"What lured him on was of course, the great adventure, the eternal longing of every truly creative man to push on into unexplored country, to discover something entirely new- if only about himself. "
- Heinrich Harrer, The White Spider
These days to find unexplored, unknown country is quite rare, if not impossible. Finding the uncomfort zone, however, is not so difficult. For me there is always something about the unknown that is slightly disagreeable- sometimes just not knowing will make me cringe.
Despite loving all things pleasant, I'm a big believer in the 'uncomfort zone'. Yes I know, it's a made up phrase but you get the point. It's the place where you stop feeling comfortable and start feeling challenged and at times slightly awkward. It's here that I have always learnt new things about myself, about others and gained respect and love for life.

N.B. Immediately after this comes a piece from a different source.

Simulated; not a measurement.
{"material": "amorphous Ta₂O₅ on Ga₂AsSb", "family": "amorphous insulators on silicon, germanium and other cubic channels", "design": {"channel": "Ga2AsSb", "host": "Ta", "guest": null, "share": 0.2, "nitrogen": 0}, "what": "band alignment of amorphous Ta₂O₅ and Ga₂AsSb(001), as the mean of 10 stacks", "method": "A stack is periodic, with two abrupt interfaces on Ga₂AsSb(001), and has no native oxide, interlayer, hydrogen or fixed charge. Both of the channel's faces end in Ga. The insulator has just enough extra anions to take the electrons of the faces' cut bonds. The channel is an unstrained, ordered cell of eight atoms, and not a random alloy. The insulator was melted and quenched between the faces by the learned potential PET-MAD, with every mass set to 25 u, under restraints that keep the channel whole, its back bonds free of anions, the anions apart and the film unpolarised. Then r²SCAN relaxed it for up to about eight steps at one k-point, with the channel's inner planes held, and lined up the two sides by the potentials at their atoms. The insulator's edges are medians over 6 cells of the glass alone, which PET-MAD quenched and r²SCAN relaxed. They are from PBE0 with 1/ε∞ of exact exchange, in one snapshot of PET-MAD's zero-point and 300 K vibrations. The channel's edges are HSE06's at r²SCAN's lattice, with the valence edge raised as spin–orbit coupling raises r²SCAN's. The code is our DFT code, but for the channel's lattice and spin–orbit shift and the glass's ε∞, which are VASP's. The optical permittivity is from r²SCAN in VASP.", "check_against_measurements": {"summary": "This method failed its check, against internal photoemission from one group on 12 channels and photoemission from seven groups on silicon. Between channels, a change in the insulator's conduction edge over the channel's valence edge was 0.68 eV off (root mean square), where 0.5 was allowed and predicting no change gives 0.70. A change of insulator was 0.69 eV off for electrons, against 0.64, and 0.87 for holes, against 0.92. Without silica, both were about twice as far off as predicting no change. Against internal photoemission, the conduction edges of insulators other than silica lay 0.5 eV too low on silicon, on average, and 0.5 eV too high on germanium. Barriers for holes were 0.7 eV too high on average, and Al₂O₃'s and HfO₂'s on silicon 0.9 to 2.3 eV too high. Nine of the alloy channels weren't compared, SiGe among them. The channel's gap, which the barrier for electrons subtracts, is unchecked, as are the density, the permittivity and the bonds.", "properties": {}}, "caveats": ["The potential feels no long-range field, and it sets where the ions near the interface end up, and so the interface's dipole. Melting eight pairs again in r²SCAN moved their mean barriers by up to 0.7 eV, and the standard errors leave that out.", "A stack has a gap if r²SCAN gives it over 0.3 eV at its one k-point. The others are averaged in, and the mean is unsound if they are the majority.", "By our own rule, a cell is partly crystallised if its cations' strongest Bragg peak is over half a perfect crystal's. Glassy ones have 0.15 to 0.4 of it, and some lie between.", "The hybrid's gaps of these glasses can miss those of real films by about 2 eV either way. Silica's is 9.9 eV against a measured 8.9 (Afanas'ev and Stesmans, 2000)."], "percent_of_stacks_with_a_gap": 100.0, "channel_gap_ev": 0.405, "values": {"electron_barrier_ev": 1.516, "hole_barrier_ev": 3.758, "insulator_gap_ev": 5.679, "density_g_cm3": 6.855, "optical_permittivity": 3.909}, "standard_errors_of_sampling": {"electron_barrier_ev": 0.074, "hole_barrier_ev": 0.083, "insulator_gap_ev": 0.109, "density_g_cm3": 0.17, "optical_permittivity": 0.118}, "standard_deviation_between_stacks_ev": 0.17, "with_the_glass_edges_from": {"r2scan": {"electron_barrier_ev": 0.795, "hole_barrier_ev": 2.813}, "hse06": {"electron_barrier_ev": 1.173, "hole_barrier_ev": 3.49}, "dielectric_dependent_pbe0_at_rest": {"electron_barrier_ev": 1.558, "hole_barrier_ev": 3.917}}, "partly_crystallised_but_counted_with_the_rest": {"stacks": "0 of 10", "cells_of_the_glass": "0 of 6"}, "definitions": "The barrier for holes is the channel's valence edge less the insulator's, and that for electrons is the insulator's conduction edge less the channel's. By our own rule, the glass's valence edge passes over one filled level for every 20 anions, which in oxides usually puts it 0.2 to 0.7 eV under the highest, and with nitrogen can put it further. Its conduction edge passes over up to as many empty levels that are spread over fewer than ten atoms.", "run_times": ["r²SCAN and HSE06 on the channel's crystal in our DFT code (8 atoms): 91 s on 16 vCPUs (AMD EPYC).", "melt, quench and vibrations of the glass with PET-MAD, 6 runs (98 atoms): 900 to 1,981 s each on 4 vCPUs (AMD EPYC, Intel Xeon).", "r²SCAN relaxation of the glass in our DFT code, 6 runs (98 atoms): 135 to 507 s each on 16 vCPUs (AMD EPYC, Intel Xeon).", "levels of the glass in our DFT code, once with HSE06 and twice with dielectric-dependent PBE0, 6 runs (98 atoms): 205 to 414 s each on 16 vCPUs (AMD EPYC).", "melt and quench of the insulator on the channel with PET-MAD, 10 runs (233 atoms): 555 to 1,375 s each on 16 vCPUs (AMD EPYC, Intel Xeon).", "r²SCAN relaxation of the stack in our DFT code, 10 runs (233 atoms): 242 to 580 s each on 16 vCPUs (AMD EPYC, Intel Xeon)."]}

"F 59%, Sr 37%"}, {"frequency_cm-1": 156, "symmetry": "B1g", "allowed_in": "Raman", "gruneisen_parameter": 2.5, "slope_cm-1_per_GPa": 9.0, "kinetic_energy_and_motion": "Sr 51%, F 43%"}, {"frequency_cm-1": 169, "symmetry": "B2g", "allowed_in": "Raman", "gruneisen_parameter": 1.9, "slope_cm-1_per_GPa": 7.2, "kinetic_energy_and_motion": "Sr 47%, F 42%"}, {"frequency_cm-1": 178, "symmetry": "B1g", "allowed_in": "Raman", "gruneisen_parameter": 1.32, "slope_cm-1_per_GPa": 5.3, "kinetic_energy_and_motion": "F 64%, Sr 28%"}, {"frequency_cm-1": 179, "symmetry": "B3u", "allowed_in": "infrared", "gruneisen_parameter": 2.39, "slope_cm-1_per_GPa": 9.7, "kinetic_energy_and_motion": "F 83%, Sr 16%"}, {"frequency_cm-1": 184, "symmetry": "Ag", "allowed_in": "Raman", "gruneisen_parameter": 1.55, "slope_cm-1_per_GPa": 6.4, "kinetic_energy_and_motion": "F 78%, Sb 17%; bends SbF₅ groups"}, {"frequency_cm-1": 205, "symmetry": "Au", "allowed_in": "neither Raman nor infrared", "gruneisen_parameter": 1.03, "slope_cm-1_per_GPa": 4.8, "kinetic_energy_and_motion": "F 99%; bends SbF₅ groups"}, {"frequency_cm-1": 215, "symmetry": "B2g", "allowed_in": "Raman", "gruneisen_parameter": 1.01, "slope_cm-1_per_GPa": 4.9, "kinetic_energy_and_motion": "F 89%; bends SbF₅ groups"}, {"frequency_cm-1": 217, "symmetry": "B1g", "allowed_in": "Raman", "gruneisen_parameter": 0.63, "slope_cm-1_per_GPa": 3.1, "kinetic_energy_and_motion": "F 85%; bends SbF₅ groups"}, {"frequency_cm-1": 218, "symmetry": "B1u", "allowed_in": "infrared", "gruneisen_parameter": 1.24, "slope_cm-1_per_GPa": 6.1, "kinetic_energy_and_motion": "F 89%; bends SbF₅ groups"}, {"frequency_cm-1": 219, "symmetry": "B3u", "allowed_in": "infrared", "gruneisen_parameter": 0.42, "slope_cm-1_per_GPa": 2.1, "kinetic_energy_and_motion": "F 89%; bends SbF₅ groups"}, {"frequency_cm-1": 225, "symmetry": "Ag", "allowed_in": "Raman", "gruneisen_parameter": 0.19, "slope_cm-1_per_GPa": 0.9, "kinetic_energy_and_motion": "F 88%; bends SbF₅ groups"}, {"frequency_cm-1": 235, "symmetry": "B3g", "allowed_in": "Raman", "gruneisen_parameter": 1.35, "slope_cm-1_per_GPa": 7.2, "kinetic_energy_and_motion": "F 98%; bends SbF₅ groups"}, {"frequency_cm-1": 242, "symmetry": "B2g", "allowed_in": "Raman", "gruneisen_parameter": 1.51, "slope_cm-1_per_GPa": 8.3, "kinetic_energy_and_motion": "F 92%; bends SbF₅ groups"}, {"frequency_cm-1": 243, "symmetry": "B2u", "allowed_in": "infrared", "gruneisen_parameter": 0.25, "slope_cm-1_per_GPa": 1.4, "kinetic_energy_and_motion": "F 74%, Sr 20%; bends SbF₅ groups"}, {"frequency_cm-1": 248, "symmetry": "B1u", "allowed_in": "infrared", "gruneisen_parameter": 1.74, "slope_cm-1_per_GPa": 9.8, "kinetic_energy_and_motion": "F 98%; bends SbF₅ groups"}, {"frequency_cm-1": 249, "symmetry": "B3g", "allowed_in": "Raman", "gruneisen_parameter": 1.87, "slope_cm-1_per_GPa": 10.5, "kinetic_energy_and_motion": "F 97%; bends SbF₅ groups"}, {"frequency_cm-1": 259, "symmetry": "Au", "allowed_in": "neither Raman nor infrared", "gruneisen_parameter": 1.74, "slope_cm-1_per_GPa": 10.2, "kinetic_energy_and_motion": "F 95%; bends SbF₅ groups"}, {"frequency_cm-1": 263, "symmetry": "B2u", "allowed_in": "infrared", "gruneisen_parameter": 0.57, "slope_cm-1_per_GPa": 3.4, "kinetic_energy_and_motion": "F 72%, Sb 28%; stretches Sb–F antisymmetrically"}, {"frequency_cm-1": 265, "symmetry": "B3u", "allowed_in": "infrared", "gruneisen_parameter": 0.65, "slope_cm-1_per_GPa": 3.9, "kinetic_energy_and_motion": "F 74%, Sb 25%; bends SbF₅ groups"}, {"frequency_cm-1": 282, "symmetry": "B1g", "allowed_in": "Raman", "gruneisen_parameter": 0.87, "slope_cm-1_per_GPa": 5.6, "kinetic_energy_and_motion": "F 79%, Sb 15%; bends SbF₅ groups"}, {"frequency_cm-1": 286, "symmetry": "B2u", "allowed_in": "infrared", "gruneisen_parameter": 1.03, "slope_cm-1_per_GPa": 6.7, "kinetic_energy_and_motion": "F 80%, Sb 18%; bends SbF₅ groups"}, {"frequency_cm-1": 287, "symmetry": "Ag", "allowed_in": "Raman", "gruneisen_parameter": 1.12, "slope_cm-1_per_GPa": 7.3, "kinetic_energy_and_motion": "F 84%; bends SbF₅ groups"}, {"frequency_cm-1": 298, "symmetry": "Ag", "allowed_in": "Raman", "gruneisen_parameter": 0.79, "slope_cm-1_per_GPa": 5.3, "kinetic_energy_and_motion": "F 87%; bends SbF₅ groups"}, {"frequency_cm-1": 301, "symmetry": "B1u", "allowed_in": "infrared", "gruneisen_parameter": 0.58, "slope_cm-1_per_GPa": 4.0, "kinetic_energy_and_motion": "F 60%, Sb 35%"}, {"frequency_cm-1": 304, "symmetry": "Au", "allowed_in": "neither Raman nor infrared", "gruneisen_parameter": 0.8, "slope_cm-1_per_GPa": 5.5, "kinetic_energy_and_motion": "F 75%, Sb 25%; stretches Sb–F antisymmetrically"}, {"frequency_cm-1": 314, "symmetry": "B2g", "allowed_in": "Raman", "gruneisen_parameter": 0.85, "slope_cm-1_per_GPa": 6.0, "kinetic_energy_and_motion": "F 70%, Sb 25%"}, {"frequency_cm-1": 322, "symmetry": "B1g", "allowed_in": "Raman", "gruneisen_parameter": 0.57, "slope_cm-1_per_GPa": 4.2, "kinetic_energy_and_motion": "F 83%; bends SbF₅ groups"}, {"frequency_cm-1": 323, "symmetry": "B3u", "allowed_in": "infrared", "gruneisen_parameter": 0.87, "slope_cm-1_per_GPa": 6.3, "kinetic_energy_and_motion": "F 91%; bends SbF₅ groups"}, {"frequency_cm-1": 350, "symmetry": "B3g", "allowed_in": "Raman", "gruneisen_parameter": 0.88, "slope_cm-1_per_GPa": 6.9, "kinetic_energy_and_motion": "F 91%; bends SbF₅ groups"}, {"frequency_cm-1": 352, "symmetry": "B2u", "allowed_in": "infrared", "gruneisen_parameter": 1.13, "slope_cm-1_per_GPa": 9.0, "kinetic_energy_and_motion": "F 98%; bends SbF₅ groups"}, {"frequency_cm-1": 355, "symmetry": "B1u", "allowed_in": "infrared", "gruneisen_parameter": 0.94, "slope_cm-1_per_GPa": 7.5, "kinetic_energy_and_motion": "F 99%; stretches Sb–F antisymmetrically"}, {"frequency_cm-1": 363, "symmetry": "B2g", "allowed_in": "Raman", "gruneisen_parameter": 1.01, "slope_cm-1_per_GPa": 8.3, "kinetic_energy_and_motion": "F 100%"}, {"frequency_cm-1": 366, "symmetry": "B1g", "allowed_in": "Raman", "gruneisen_parameter": 0.85, "slope_cm-1_per_GPa": 7.0, "kinetic_energy_and_motion": "F 94%; stretches Sb–F antisymmetrically"}, {"frequency_cm-1": 373, "symmetry": "B1u", "allowed_in": "infrared", "gruneisen_parameter": 1.15, "slope_cm-1_per_GPa": 9.7, "kinetic_energy_and_motion": "F 98%; bends SbF₅ groups"}, {"frequency_cm-1": 383, "symmetry": "Ag", "allowed_in": "Raman", "gruneisen_parameter": 0.97, "slope_cm-1_per_GPa": 8.4, "kinetic_energy_and_motion": "F 95%; stretches Sb–F antisymmetrically"}, {"frequency_cm-1": 384, "symmetry": "Au", "allowed_in": "neither Raman nor infrared", "gruneisen_parameter": 1.07, "slope_cm-1_per_GPa": 9.3, "kinetic_energy_and_motion": "F 100%; bends SbF₅ groups"}, {"frequency_cm-1": 404, "symmetry": "B3u", "allowed_in": "infrared", "gruneisen_parameter": 0.72, "slope_cm-1_per_GPa": 6.6, "kinetic_energy_and_motion": "F 96%; stretches Sb–F"}, {"frequency_cm-1": 409, "symmetry": "B3g", "allowed_in": "Raman", "gruneisen_parameter": 0.78, "slope_cm-1_per_GPa": 7.3, "kinetic_energy_and_motion": "F 100%; stretches Sb–F antisymmetrically"}, {"frequency_cm-1": 410, "symmetry": "B2g", "allowed_in": "Raman", "gruneisen_parameter": 0.76, "slope_cm-1_per_GPa": 7.0, "kinetic_energy_and_motion": "F 96%; stretches Sb–F antisymmetrically"}, {"frequency_cm-1": 417, "symmetry": "B1g", "allowed_in": "Raman", "gruneisen_parameter": 0.37, "slope_cm-1_per_GPa": 3.5, "kinetic_energy_and_motion": "F 99%; stretches Sb–F"}, {"frequency_cm-1": 425, "symmetry": "B2u", "allowed_in": "infrared", "gruneisen_parameter": 0.36, "slope_cm-1_per_GPa": 3.5, "kinetic_energy_and_motion": "F 95%; stretches Sb–F"}, {"frequency_cm-1": 427, "symmetry": "B3u", "allowed_in": "infrared", "gruneisen_parameter": 0.46, "slope_cm-1_per_GPa": 4.4, "kinetic_energy_and_motion": "F 97%; stretches Sb–F antisymmetrically"}, {"frequency_cm-1": 430, "symmetry": "Au", "allowed_in": "neither Raman nor infrared", "gruneisen_parameter": 0.78, "slope_cm-1_per_GPa": 7.6, "kinetic_energy_and_motion": "F 97%; stretches Sb–F antisymmetrically"}, {"frequency_cm-1": 437, "symmetry": "Ag", "allowed_in": "Raman", "gruneisen_parameter": 0.3, "slope_cm-1_per_GPa": 3.0, "kinetic_energy_and_motion": "F 100%; stretches Sb–F"}, {"frequency_cm-1": 490, "symmetry": "B3g", "allowed_in": "Raman", "gruneisen_parameter": 0.67, "slope_cm-1_per_GPa": 7.4, "kinetic_energy_and_motion": "F 83%, Sb 17%; stretches Sb–F antisymmetrically"}, {"frequency_cm-1": 517, "symmetry": "B2u", "allowed_in": "infrared", "gruneisen_parameter": 0.04, "slope_cm-1_per_GPa": 0.5, "kinetic_energy_and_motion": "F 90%; stretches Sb–F"}, {"frequency_cm-1": 522, "symmetry": "Ag", "allowed_in": "Raman", "gruneisen_parameter": 0.1, "slope_cm-1_per_GPa": 1.2, "kinetic_energy_and_motion": "F 90%; stretches Sb–F"}, {"frequency_cm-1": 537, "symmetry": "B1g", "allowed_in": "Raman", "gruneisen_parameter": 0.08, "slope_cm-1_per_GPa": 1.0, "kinetic_energy_and_motion": "F 87%; stretches Sb–F"}, {"frequency_cm-1": 542, "symmetry": "B3u", "allowed_in": "infrared", "gruneisen_parameter": 0.15, "slope_cm-1_per_GPa": 1.8, "kinetic_energy_and_motion": "F 87%; stretches Sb–F"}], "bulk_modulus_GPa": 44, "percent_change_of_axes_for_1_percent_of_volume": {"a": 0.34, "b": 0.41, "c": 0.26}}, "structure": {"cell": {"a": 4.403, "b": 8.801, "c": 11.179}, "sites": [["Sr", "4c", 0.013, 0.25, 0], ["Sb", "4d", 0.3922, 0.0541, 0.25], ["F", "4d", 0.0764, 0.2146, 0.25], ["F", "8e", 0.0897, 0.5117, 0.6129], ["F", "8e", 0.4743, 0.703, 0.1119]], "relaxed_in": "r²SCAN", "starting_structure": "a measured one from the Crystallography Open Database"}, "ground_state": {"method": "r²SCAN", "program": "dft", "energy_above_hull_meV_per_atom": 0, "magnetic_order": "none"}, "notes_on_the_results": {"notes": ["A separate calculation of its harmonic spectrum, by frozen waves, found no imaginary mode at its own wavevectors.", "The remaining notes are on the crystal's structure and ground state.", "Learned potentials relaxed some other structures of this formula and put them higher, and DFT didn't calculate them, so one may still be lower."]}, "run_times": {"this_property": ["r²SCAN relaxation in a fixed cell, 8 runs (28 atoms, 108 k-points): from 20 s (2 steps) to 34 s (5 steps) on 16 vCPUs (AMD EPYC), summing to 3.5 min.", "r²SCAN DFPT Γ-point phonons with their ground state, 3 runs (28 atoms, 24 k-points): 44 to 61 s each on 16 vCPUs (AMD EPYC), summing to 2.6 min.", "Together these used 98 vCPU-minutes."]}}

Earlier this year I made a big decision, which for most could seem trivial but from my perspective, it felt like I had decided to start living upside down. For the majority of my adult life I have been chasing winter. My focus has been skiing; earning money to ski and getting fit to ski. Other things like future careers, hobbies and sports outside of skiing have slowly but surely ended up on the wayside.
However, this year, for a multitude of reasons, including feeling totally and utterly burnt out doing one of the things I love most in the world, I decided to step out of the wintery comfort zone and try some warmer temps on for size. This summer, I moved to Chamonix, France.
Living here for the last two months has been incredible. However, I would be lying if I didn't admit how often I have been out of my comfort zone since the beginning of June. Luckily I have met some generous souls along the way, who have agreed to hold my hand and explore the mountains with me.
For instance, in my first week here, the lovely Heather Swift, without hesitation took me up the Aiguille du Midi for my first mountaineering route.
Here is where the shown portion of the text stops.